This story was originally published by Wired and appears here as part of the Climate Desk collaboration.
“Retreat, hell!” Major General Oliver Prince Smith once said during the Korean War. “We’re not retreating, we’re just advancing in a different direction.”
Retreat is not a concept Americans take lightly, whether in wartime or during CNN’s climate town hall Wednesday night. There the topic was managed retreat or strategic retreat, a deliberate pulling back from coastal areas. It means giving up some buildings and infrastructure to the rising sea while moving others. It’s also a strategy that scientists frequently turn to when debating how waterfront cities and towns will adapt to climate change.
But when moderators and audience members asked the Democratic hopefuls whether they’d relocate people away from coastal areas prone to flooding, the candidates called it virtually everything other than retreat. To wit (emphasis added by me):
Andrew Yang: “We would 100 percent make funds available to communities around the country for adaptation and resilience.”
Amy Klobuchar: “I’ve been through this mitigation issue for flooding in my own state … sometimes we find a way to move their homes, to move them off flooding areas that keep consistently flooding, because otherwise they’re paying too much money.”
Joe Biden: “We have to be in a position where we build back, we don’t build back to normal, we build back to what is necessary. So there’s a whole range of things going on now, in terms of—anyway I’m taking too long, sorry.” (Perhaps he was close to uttering “retreat”? Weird way to trail off in a town hall, regardless.)
Bernie Sanders: “I don’t think it makes a lot of sense to rebuild that house so it is knocked down again in the next storm.”
Beto O’Rourke: “Let’s as Americans invest in the people of Houston and the southeast of America and every community that’s on the front lines of climate change to rebuild where we can and to move where we must.”
Retreat? No thank you. This is America—we’ll rebuild in coastal areas that keep flooding rather than use a word that signals weakness. Even as sea levels creep higher, and as climate change supercharges hurricanes, we rebuild. (Following Harvey’s ravaging of Houston, some homeowners have opted to raise their domiciles, the average cost being between $100,000 and $300,000.) Even as we stand to lose 300,000 homes worth $120 billion by 2045, we rebuild. We’re not even advancing in a different direction, as the major general once put it. Hell, even Californians, who’ve been carrying the nation’s environmental flag for decades, refuse to give up coastal land. Retreat is not an option, especially not if you’re a politician.

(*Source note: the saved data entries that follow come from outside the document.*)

DFT results

When monoclinic InGa3N3Sb in Cm ((001) biaxial strain, ε = +2.4%) is calculated with DFT (r2SCAN), the calculated energy gap is 0.00 eV.

We ran PBEsol+DMFT on Cu6SnO8 in Fm-3m (at 6 GPa) and found that its calculated energy gap is 2.15 eV.

We ran PBEsol+DMFT on monoclinic Ag2Cu2CrTe4 in C2/m (at the lattice parameters of Na2Cu2CrTe4) and found that its calculated energy gap is 0.00 eV.

We ran hybrid DFT (HSE06) on hexagonal-diamond germanium in P63/mmc and found that its calculated energy gap is 0.35 eV.

When tetragonal CaPt2GaPb in P4/nmm (-2.4% biaxial (001) strain at constant perpendicular cell length) is calculated with DFT (PBEsol), the calculated energy gap is 0.00 eV.

When monoclinic Pd3IrGe4 in C2/m (at the lattice parameters of Co3IrGe4) is calculated with hybrid DFT (HSE06), the calculated energy gap is 0.00 eV.

When tetragonal XeF4 (xenon tetrafluoride) in I4/m (P = 4 GPa) is calculated with GLLB-SC, the calculated energy gap is 5.12 eV.

We ran hybrid DFT (HSE06) on tetragonal HfAlPd6 in P4/mmm and found that its calculated energy gap is 0.00 eV.

When rhombohedral Y4SeS2 in R-3m is calculated with vdW-DF3-opt1, the calculated energy gap is 0.00 eV.

When 1T-platinum(IV) sulfide in P-3m1 (+4.5% [11-20]/[0001] shear strain) is calculated with optB88-vdW, the calculated energy gap is 0.43 eV. Experimentally, unstrained PtS2 (P-3m1) has a band gap of 0.7 eV (powder, quoted from Hulliger).

When La2PdPtIn2N2 in P21/m is calculated with DFT (r2SCAN), the calculated energy gap is 0.00 eV.

When hexagonal BaCaAsH in P63mc (at the lattice parameters of BaCaPH) is calculated with PBEsol+D3, the calculated energy gap is 1.58 eV.

We ran HSEsol on trigonal Mg4ZnHgAs4 in P3m1 (under uniaxial strain of -1.5% in the [0001] direction) and found that its calculated energy gap is 0.61 eV.

We ran hybrid DFT (HSE06) on rhombohedral BiSc3O6 in R-3 (at the lattice parameters of YSc3O6) and found that its calculated energy gap is 4.11 eV.

When VTe2 in P63mc (+2.25% biaxial strain in the (0001) plane) is calculated with PBEsol+DMFT, the calculated energy gap is 0.00 eV.

When Ba3BiO in Pm-3m (+1% biaxial strain in the (111) plane) is calculated with hybrid DFT (HSE06), the calculated energy gap is 0.00 eV.

When cubic La6Al2NO in Fm-3m ((110) biaxial strain, ε = -3%) is calculated with PBEsol+D3(BJ), the calculated energy gap is 0.00 eV.

We ran r²SCAN-L on Bi2Sb4Se9 in P-1 and found that its calculated energy gap is 0.29 eV.

We ran DFT (r2SCAN) on Co5NiCu in I4mm and found that its calculated energy gap is 0.00 eV.

When monoclinic HfMnAu6 in C2/m (under uniaxial strain of +3.6% in the [010] direction) is calculated with HISS, the calculated energy gap is 0.00 eV.

When rock-salt yttrium monosulfide is calculated with GW (G0W0 from PBE), the calculated energy gap is 0.00 eV. Experimentally, it has a band gap of 0 eV (a metal, no gap).

When tetragonal MoFeIr2 in P4/mmm is calculated with DFT (LDA), the calculated energy gap is 0.00 eV.

We ran hybrid DFT (HSE06) on L12 TaIr3 in Pm-3m and found that its calculated energy gap is 0.00 eV.

We ran DFT (LDA) on monoclinic C6H12 in P21/c (P = 3 GPa) and found that its calculated energy gap is 6.42 eV.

The semantics are quite different in Canada, which is also facing a growing threat from intense floods. But the government and insurance companies are calling the solution what it is. “The actual term is strategic retreat,” says Blair Feltmate, head of the Intact Centre on Climate Adaptation at the University of Waterloo in Canada. “I get it, that the various Democratic candidates are trying to avoid usage of these terms. People see it as capitulation: In other words, you’re kind of just giving in to climate change.”
Which, of course, it’s not. If a volcano opened up in your backyard, would you keep rebuilding after each lava flow? The same thing goes with climate change: Seas will continue to rise, and homes too close to the shore will continue to flood. The government has to step in to support those who are displaced, just as the Canadian government is beginning to pay people to abandon their homes and retreat.
To the Democrats’ credit, they’re talking about the right issue. But there’s danger in relying only on euphemisms, because “retreat” and “retreat” alone conveys the urgency of the threat. You wouldn’t order troops to merely “move where we must” while a massive, unstoppable army barrels down upon them. But while politicians work up the courage to utter that dreaded seven-letter word, they can take a page from Major General Smith and urge oceanfront communities to start advancing in another direction—inland and uphill.